## [Activities]
A. According to the text on the FJR motorcycle, how many bars does the bike's fuel gauge have?
B. List every motorcycle that the text on the FJR gives a price for, along with that price.

## [Text shown]
=== Section Start ===

The longest haul I recorded on one tank was almost a pure highway run, with the big Yam eking 210 miles out of a tank. I was on reserve for 0.7 miles. I did not ever load this bike down with an auxiliary fuel source, so I never tested reserve range. I never put more than 5.2 gallons in the tank on any fill, so that leads me to believe that this bike either has a huge reserve, or lots of the fuel is inaccessible, because listed tank capacity is 6.6 gallons. I have read of at least one FJR owner pulling 300 miles out of a single tank, but I sure as hell wouldn’t try it. Honestly, the difference is academic. I can stand a leg-stretch anywhere between 210 to 300. The FJR also does that weird “counting up from reserve” thing Yamahas seem to do as of late. The fuel gauge on the FJR has eight bars, so it’s actually calibrated pretty nicely, and with the exception of the last hash mark or two, drops as you would expect it to, nice and evenly.
The FJR’s on-board fuel calculator very consistently pegged my fuel mileage between 43 and 44 miles per gallon, but actual math shows that it was more like 40 to 41. Best actual mileage was 42.7 mpg. Please keep in mind these are real-world tests. Sometimes I was flogging the FJR, sometimes I was gentle on the throttle. These tests, over the course of 3,000 miles, included a mix of city, two-lane, and highway riding on nearly every tank of fuel.
The FJR is equipped with an “Eco” minder to let heavy-handed throttle jockeys know when they are conserving (or wasting) fuel. I think there’s an algorithm that takes into account throttle position (or intake vacuum), vehicle speed, and gear position, but it seems like it’s not foolproof. Let me tell you, it was damn surreal to look down at the dash, and see that I was being “ecologically friendly” clipping up I-81 in New York at 94 mph. Nope, I’m not joking.
There are lots of bikes in this space, but I think the most direct and obvious competitor is the Kawasaki Concours 14. The base Kawi ($15,499) is almost a grand cheaper than the base FJR ($16,390), and it’s a touch more powerful. The Connie has a smaller tank (5.8 gallons), if that matters to your plans. The FJR, at 635 pounds, is a whopping 55 pounds lighter than the Connie. Perhaps notably, the Concours has that keyless Kipass proximity starting system that’s either a blessing or a curse, depending on how much you love technology or hate digging for your key. Potential buyers really should be letting the test rides help guide the decision between the two. I'm guessing people who are looking at these bikes are doubtless long-time riders with a few bucks to burn — they're the kind of people likely to be picky about getting exactly what they want.
Another FJR competitor is the BMW K 1600 GT, but at $21,995, it seems slightly unfair to stack them up against one another. The Triumph Trophy seems a bit closer, at $19,500. In any event, the big Yam certainly has its fans. Really, when you consider how competent every bike in this category is at going the distance, tiny creature comforts and unbelievably subtle and subjective characteristics are probably going to be the deciding factors for quite a few riders, and that makes sense: At their core, all of the bikes the FJR competes with are immensely adroit motorcycles. It’s safe to say the FJR holds its own among the other comers, and bests some of them in some scenarios.

=== Section End ===

## [Data extract]
=== Section Start ===

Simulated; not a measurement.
{"formula": "Co6Al5Si", "space_group": "Cmmm", "property": "phonon spectrum", "method": {"name": "harmonic phonons by finite displacements in r²SCAN", "program": "The DFT code for the forces and phonopy 4.13 for the interpolation, with our own scripts for the force constants and sums", "known_error": "In our tests on crystals that r²SCAN makes magnetic metals, the highest optical frequency at Γ, without any longitudinal shift, was typically 4% from the measured one and at worst 19% (12 crystals), but it gave a stable ferromagnet (hcp Co) a large imaginary mode in two programs."}, "notes": ["The force constants are from frozen waves at 14 distinct wavevectors, on a superlattice that is at least 11 Å across.", "The electrons are smeared by 0.15 eV, which weakens any anomaly that comes from the Fermi surface.", "The sums over the modes are given whether or not the crystal survives to each temperature, and leave out anharmonicity, thermal expansion, the electrons' part and the spins' part.", "The k-points can move a metal's low modes far: in our tests a denser mesh raised one by half in one metal, and made a large imaginary one real in another.", "The spectrum is that of this magnetic state, and weak moments that the real metal lacks could hide an instability.", "An instability that the Fermi surface causes between the calculated wavevectors could be missed, as could a weak one to a uniform strain.", "The Debye temperature is that of a Debye spectrum with the same mean frequency, and can lie far from the usual one, which rests on the sound waves.", "The dispersion's lines are in the reciprocal axes of the conventional cell, and run from Γ up to the wave that doubles the primitive cell. A point with * is interpolated, which is least sure for the lowest branches, and can make a real mode imaginary.", "Wavevectors q are in the reciprocal axes of the conventional cell. After ≡ comes the shortest equivalent one.", "The remaining notes are on the crystal's structure and ground state.", "r²SCAN can give a metal moments that are too large, or that the real one lacks, and can choose the wrong order."], "values": {"has_imaginary_modes": false, "highest_frequency_cm-1": 437, "optical_frequencies_at_gamma_cm-1": [169, 169, 196, 203, 204, 222, 224, 232, 232, 234, 241, 242, 243, 244, 279, 293, 295, 300, 304, 324, 332, 337, 346, 357, 361, 362, 377, 381, 387, 390, 398, 401, 437], "frequencies_at_zone_boundary_cm-1": {"q = (1, 0, 0) ≡ (0, 1, 0)": [90, 93, 125, 127, 174, 185, 194, 194, 197, 210, 215, 226, 226, 236, 238, 255, 256, 263, 290, 302, 320, 324, 330, 335, 335, 337, 354, 360, 367, 370, 382, 383, 401, 402, 412, 421], "q = (0, 0, 1/2)": [134, 136, 139, 139, 189, 199, 200, 203, 208, 211, 213, 215, 216, 228, 236, 241, 242, 243, 309, 318, 322, 325, 335, 352, 354, 355, 357, 361, 361, 364, 375, 378, 386, 389, 395, 400], "q = (1, 0, 1/2) ≡ (0, 1, 1/2)": [141, 151, 151, 156, 156, 156, 160, 169, 215, 218, 218, 219, 225, 236, 238, 247, 247, 256, 311, 323, 331, 334, 335, 342, 344, 346, 348, 356, 368, 373, 374, 382, 385, 385, 391, 392], "q = (1/2, 1/2, 0)": [156, 159, 177, 182, 198, 202, 205, 205, 210, 218, 218, 223, 228, 229, 234, 238, 246, 266, 286, 296, 300, 306, 310, 314, 314, 340, 344, 360, 379, 386, 386, 402, 403, 411, 412, 429], "q = (1/2, 1/2, 1/2)": [174, 181, 181, 186, 186, 188, 196, 209, 213, 219, 224, 225, 226, 227, 241, 246, 248, 252, 290, 297, 319, 323, 333, 334, 338, 359, 362, 362, 367, 369, 374, 375, 375, 392, 398, 406]}, "dispersion_cm-1": {"(ζ, 0, 0)": {"ζ = 0": [0, 0, 0, 169, 169, 196, 203, 204, 222, 224, 232, 232, 234, 241, 242, 243, 244, 279, 293, 295, 300, 304, 324, 332, 337, 346, 357, 361, 362, 377, 381, 387, 390, 398, 401, 437], "ζ = 1/2": [133, 172, 186, 190, 194, 200, 207, 210, 211, 211, 215, 224, 229, 231, 233, 244, 249, 251, 289, 298, 302, 304, 309, 311, 318, 339, 352, 363, 364, 386, 387, 400, 411, 412, 414, 426], "ζ = 1": [90, 93, 125, 127, 174, 185, 194, 194, 197, 210, 215, 226, 226, 236, 238, 255, 256, 263, 290, 302, 320, 324, 330, 335, 335, 337, 354, 360, 367, 370, 382, 383, 401, 402, 412, 421]}, "(0, ζ, 0)": {"ζ = 0": [0, 0, 0, 169, 169, 196, 203, 204, 222, 224, 232, 232, 234, 241, 242, 243, 244, 279, 293, 295, 300, 304, 324, 332, 337, 346, 357, 361, 362, 377, 381, 387, 390, 398, 401, 437], "ζ = 1/2": [48, 67, 102, 134, 172, 188, 198, 205, 208, 214, 222, 229, 230, 232, 249, 252, 252, 260, 290, 298, 312, 318, 324, 335, 338, 340, 355, 360, 366, 373, 381, 385, 396, 400, 404, 432], "ζ = 1": [90, 93, 125, 127, 174, 185, 194, 194, 197, 210, 215, 226, 226, 236, 238, 255, 256, 263, 290, 302, 320, 324, 330, 335, 335, 337, 354, 360, 367, 370, 382, 383, 401, 402, 412, 421]}, "(0, 0, ζ)": {"ζ = 0": [0, 0, 0, 169, 169, 196, 203, 204, 222, 224, 232, 232, 234, 241, 242, 243, 244, 279, 293, 295, 300, 304, 324, 332, 337, 346, 357, 361, 362, 377, 381, 387, 390, 398, 401, 437], "ζ = 1/4*": [72, 72, 112, 176, 179, 185, 187, 206, 213, 221, 228, 229, 230, 235, 238, 241, 243, 261, 302, 309, 310, 320, 324, 329, 351, 354, 356, 358, 367, 373, 378, 381, 387, 389, 394, 427], "ζ = 1/2": [134, 136, 139, 139, 189, 199, 200, 203, 208, 211, 213, 215, 216, 228, 236, 241, 242, 243, 309, 318, 322, 325, 335, 352, 354, 355, 357, 361, 361, 364, 375, 378, 386, 389, 395, 400]}}, "density_of_states": {"bin_width_cm-1": 25, "percent_of_modes": [0, 0, 0, 1, 1, 2, 4, 9, 14, 15, 2, 3, 10, 9, 11, 12, 5, 0]}, "mean_frequency_cm-1": 280, "mean_frequency_by_element_cm-1": {"Co": 227, "Al": 337, "Si": 310}, "debye_temperature_of_the_mean_frequency_K": 537, "widest_gap_cm-1": 0, "zero_point_energy_meV_per_atom": 52.0, "vibrational_free_energy_meV_per_atom": {"50 K": 52, "100 K": 51, "200 K": 43, "298 K": 25, "600 K": -67, "1000 K": -247}, "vibrational_entropy_J_per_K_mol_atoms": {"50 K": 0.5, "100 K": 3.6, "200 K": 12.9, "298 K": 20.7, "600 K": 36.7, "1000 K": 49.1}, "isochoric_heat_capacity_J_per_K_mol_atoms": {"50 K": 1.6, "100 K": 8.5, "200 K": 17.8, "298 K": 21.3, "600 K": 24.0, "1000 K": 24.6}, "isochoric_specific_heat_at_298_K_J_per_g_K": 0.494, "mean_on_site_force_constant_N_per_m": {"Co": 193, "Al": 189, "Si": 165}, "rms_displacement_along_one_axis_at_298_K_Å": {"Co": 0.059, "Al": 0.061, "Si": 0.063}, "rms_displacement_along_one_axis_at_0_K_Å": {"Co": 0.037, "Al": 0.045, "Si": 0.046}, "rms_displacement_by_axis_at_298_K_Å": {"Co": {"a": 0.059, "b": 0.059, "c": 0.057}, "Al": {"a": 0.062, "b": 0.062, "c": 0.06}, "Si": {"a": 0.065, "b": 0.063, "c": 0.062}}}, "structure": {"cell": {"a": 4.016, "b": 12.056, "c": 5.549}, "sites": [["Co", "4k", 0, 0, 0.2591], ["Co", "8n", 0, 0.3372, 0.2541], ["Al", "2b", 0.5, 0, 0], ["Al", "4i", 0, 0.1672, 0], ["Al", "4j", 0, 0.169, 0.5], ["Si", "2c", 0.5, 0, 0.5]], "relaxed_in": "r²SCAN", "starting_structure": "a calculated one from the Alexandria database"}, "ground_state": {"method": "r²SCAN", "program": "dft", "energy_above_hull_meV_per_atom": 0, "magnetic_order": "antiferromagnetic"}, "notes_on_the_results": {"notes": ["The zone's boundary is listed only where a wave doubles the cell. The softest mode there has 73% of its kinetic energy on Co and 17% on Al, and moves the atoms mostly along a.", "The spectrum has no gap wider than 6 cm⁻¹.", "The forces are those of its calculated antiferromagnetic order at 0 K."]}, "run_times": {"this_property": ["r²SCAN single point, 119 runs (spin-polarised): from 27 s (12 atoms, 576 k-points) to 17 min (48 atoms, 144 k-points) on 16 vCPUs, summing to 7.0 h.", "phonopy, phonon spectrum and thermal properties from given force constants (12 atoms): 3 s on 4 vCPUs (AMD EPYC).", "phonopy, phonon density of states from given force constants (12 atoms): 1 s on 4 vCPUs (AMD EPYC).", "phonopy, phonon dispersion from given force constants (12 atoms): 2 s on 4 vCPUs (AMD EPYC).", "Together these used 112 vCPU-hours."]}}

=== Section End ===

## [Written answers]
A. The fuel gauge has eight bars.

B.
Base Kawasaki Concours 14: $15,499
Base FJR: $16,390
BMW K 1600 GT: $21,995
Triumph Trophy: $19,500